Rational Zeros Question: Please help!

Hi Emma,

 

Do you understand the Rational Root Theorem which allows us to list the possible rational zeroes for this function? If not you should try to find it in your text. 

 

That theorem allows us to identify the "possible" rational roots as {+1, -1, +1/2, -1/2}

 

Here is what the synthetic division looks like for testing 1/2:

 

1/2      2      1      -3      1

                   1       1      -1

---------------------------------

           2       2       -2    0

 

Since the remainder is 0, then indeed 1/2 is a root.

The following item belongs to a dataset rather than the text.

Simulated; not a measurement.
{"material": "amorphous Al₆₀La₃₃Mg₇ oxynitride with 21% N", "nominal_atomic_percent": {"Al": 25.8, "La": 14.19, "Mg": 3.01, "N": 11.97, "O": 45.03}, "how_its_cells_were_made": "The learned potential PET-MAD-S 1.6 cooled 6 melts of about 100 atoms (starting temperature 3500 to 4000 K) at 77 to 88 K/ps, with its pressure corrected to DFT's, to 45% of their starting temperature, and then to 300 K in a few ps. VASP, in r²SCAN+rVV10 without spin, then relaxed each glass's atoms and volume at 0 K. Springs kept the hot anions from pairing. So fast a quench leaves more disorder than a real glass has, and the composition may really crystallise or unmix.", "cell": "Number 6 of 6. One cell's values scatter about the glass's.", "atoms_in_the_cell": {"Al": 26, "La": 14, "Mg": 3, "N": 12, "O": 45}, "structure": {"method": "A learned potential's quench, last relaxed in r²SCAN+rVV10 by our DFT code.", "cubic_cell_side_angstrom": 11.021, "positions_angstrom": {"Al": [[7.88, 0.65, 7.08], [8.16, 11.01, 0.42], [3.26, 0.34, 10.25], [0.88, 5.88, 0.75], [8.59, 5.14, 0.13], [7.04, 7.3, 9.61], [8.99, 7.11, 7.74], [1.95, 6.43, 2.91], [9.13, 2.22, 1.43], [5.84, 5.18, 7.46], [7.02, 3.94, 2.63], [0.05, 0.15, 2.61], [4.58, 1.76, 2.01], [0.55, 4.95, 8.82], [5.88, 10.2, 9.25], [2.98, 0.18, 3.47], [0.07, 0.3, 10.56], [3.07, 5.89, 6.74], [2.04, 9.2, 1.31], [9.44, 2.51, 9.41], [6.62, 2.98, 5.21], [1.49, 2.21, 8.34], [3.98, 4.38, 9.24], [10.52, 10.0, 7.52], [1.76, 0.09, 5.8], [4.5, 5.0, 4.45]], "La": [[4.97, 6.45, 1.25], [10.38, 8.29, 10.53], [1.79, 3.04, 4.59], [10.04, 5.14, 3.23], [2.22, 3.1, 0.51], [3.35, 8.37, 8.97], [6.98, 10.5, 3.69], [6.24, 2.68, 10.56], [10.35, 8.6, 4.64], [3.96, 8.45, 4.74], [7.13, 6.7, 4.92], [4.52, 1.21, 7.0], [9.54, 1.56, 4.69], [9.22, 4.2, 7.03]], "Mg": [[7.78, 7.87, 1.58], [5.05, 10.04, 1.11], [0.94, 7.54, 7.29]], "N": [[1.14, 0.36, 4.09], [1.24, 4.8, 2.27], [4.12, 1.57, 0.25], [0.59, 10.36, 1.04], [7.2, 6.37, 0.17], [7.08, 1.24, 5.52], [8.49, 3.94, 1.54], [1.79, 7.38, 1.27], [2.04, 1.63, 6.71], [9.49, 1.31, 10.83], [10.98, 3.18, 8.65], [4.14, 10.75, 8.76]], "O": [[9.4, 10.91, 6.5], [4.15, 5.81, 8.23], [10.53, 1.9, 2.45], [8.5, 8.13, 9.12], [10.12, 6.04, 0.61], [1.21, 8.09, 9.16], [6.52, 10.98, 10.73], [4.96, 3.27, 4.72], [3.3, 9.76, 0.14], [8.45, 3.93, 9.83], [6.93, 4.27, 6.38], [3.68, 6.35, 3.38], [10.57, 3.63, 5.07], [5.02, 6.0, 5.89], [9.05, 6.37, 6.04], [4.25, 4.57, 10.95], [1.0, 9.78, 6.61], [1.41, 5.08, 10.34], [5.77, 3.01, 1.88], [8.46, 2.0, 8.03], [6.21, 8.81, 5.02], [10.12, 8.33, 7.09], [2.82, 3.15, 8.98], [4.92, 0.21, 2.76], [5.7, 8.46, 9.69], [2.88, 7.67, 6.63], [2.91, 4.83, 5.33], [10.53, 10.38, 9.2], [7.85, 1.02, 1.87], [7.9, 3.48, 4.09], [5.47, 3.68, 8.52], [3.51, 10.81, 5.22], [8.65, 9.39, 0.76], [0.83, 7.04, 4.13], [6.03, 5.34, 3.21], [7.08, 6.36, 8.03], [9.59, 10.5, 3.49], [1.48, 5.61, 7.48], [5.93, 8.54, 2.03], [2.9, 9.53, 2.83], [1.58, 1.06, 9.91], [6.69, 10.76, 7.87], [8.75, 7.32, 3.27], [10.08, 5.93, 8.55], [3.0, 1.91, 2.79]]}}, "density": {"method": "The volume that VASP's r²SCAN+rVV10 gave after the learned potential's quench.", "known_error": "It was 4% from the measured density (root mean square) in 45 oxide glasses and dense films.", "g_per_cm3": 4.47}, "thermal_conductivity": {"method": "Calculated by the harmonic theory of Allen and Feldman, in r²SCAN+rVV10 without spin, by our plane-wave PAW DFT code. That relaxed the cell's atoms again at its volume, to 0.003 eV/Å, and found its force constants by perturbation theory, at 500 eV and Γ. They were interpolated to 4×4×4 wavevectors, with the long-ranged forces of the Born charges. A mode's diffusivity sums its couplings to the others by the heat flux, and we gave that sum's delta function a Gaussian's standard deviation of 1.2 meV, which is four spacings of the lower half of the modes. The modes have Bose–Einstein statistics, and the structure is frozen at every temperature. Anharmonicity, the long free paths of sound waves, any electrons' heat and a film's interfaces are left out.", "known_error": "It usually reads low, and it failed its check on films. For about 55 bulk oxide glasses at room temperature, it gave a median 0.8 of the measured value, and 0.65 to 1.1 for eight in ten. About a quarter of those were measured as diffusivities, which we multiplied by our own heat capacities. For 19 oxide and nitride films the median was 0.8 too, but that range was 0.5 to 1.6, and it predicted the changes between one laboratory's films no better than assuming none. In–Zn and In–Ga–Zn oxides read 0.45 to 0.75, and no oxide of Hf or Zr could be checked. Other temperatures are nearly unchecked, and the cold values can be much lower still, as Si₃N₄'s was at 100 K.", "at_300_k_w_per_m_k": 0.956, "along_x_y_and_z_at_300_k_w_per_m_k": [0.98, 0.977, 0.909], "by_temperature_w_per_m_k": {"100 K": 0.427, "150 K": 0.626, "200 K": 0.774, "250 K": 0.88, "300 K": 0.956, "400 K": 1.05, "500 K": 1.1, "600 K": 1.13}}, "dielectric_response": {"method": "Perturbation theory in r²SCAN+rVV10 by our DFT code, on a shifted 2×2×2 mesh, with the ions' part from the harmonic modes at Γ. One soft mode can dominate that part in a cell.", "known_error": "These weren't themselves checked against measurements. In 356 oxide cells both constants were a median 2% above those of a method in VASP, whose static constant erred by about 25% against measured oxides. That one was 1.6 to 1.8 times too high for five of nine films with much La or Zr, and only 0.4 to 0.6 of the four highest measured constants, those of Nb₂O₅, SrTa₂O₆, LaLuO₃ and a bismuth borate.", "electronic_dielectric_constant": 3.78, "static_dielectric_constant": 19.5, "mean_born_charges_e": {"Al": 2.59, "La": 4.02, "Mg": 2.05, "N": -2.53, "O": -2.21}}, "run_times": ["r²SCAN+rVV10 relaxation, perturbation theory with a field and Allen–Feldman sums in our DFT code (100 atoms): 394 s on 16 vCPUs (AMD EPYC)."]}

Synthetic division by the other list of possible roots reveals that in fact they are NOT roots.

 

The coefficients of the quotient appear on the last line of the synthetic division, i.e. 2, 2, -2.

 

That means the remaining factor of the original function is 2x² + 2x - 2.

 

Just to be clear, the original function could be written like this:

 

f(x) = (x - 1/2) (2x² + 2x - 2) 

 

To find the remaining two roots we have to solve: 2x² + 2x - 2 = 0 using the quadratic formula (or completing the square). Since every term is divisible by 2 we can solve x²+x-1 = 0.

 

That means in the quadratic formula a=1, b=1, c=-1.

 

The two remaining roots are irrational: (-1 + √5)/2 and (-1 - √5)/2.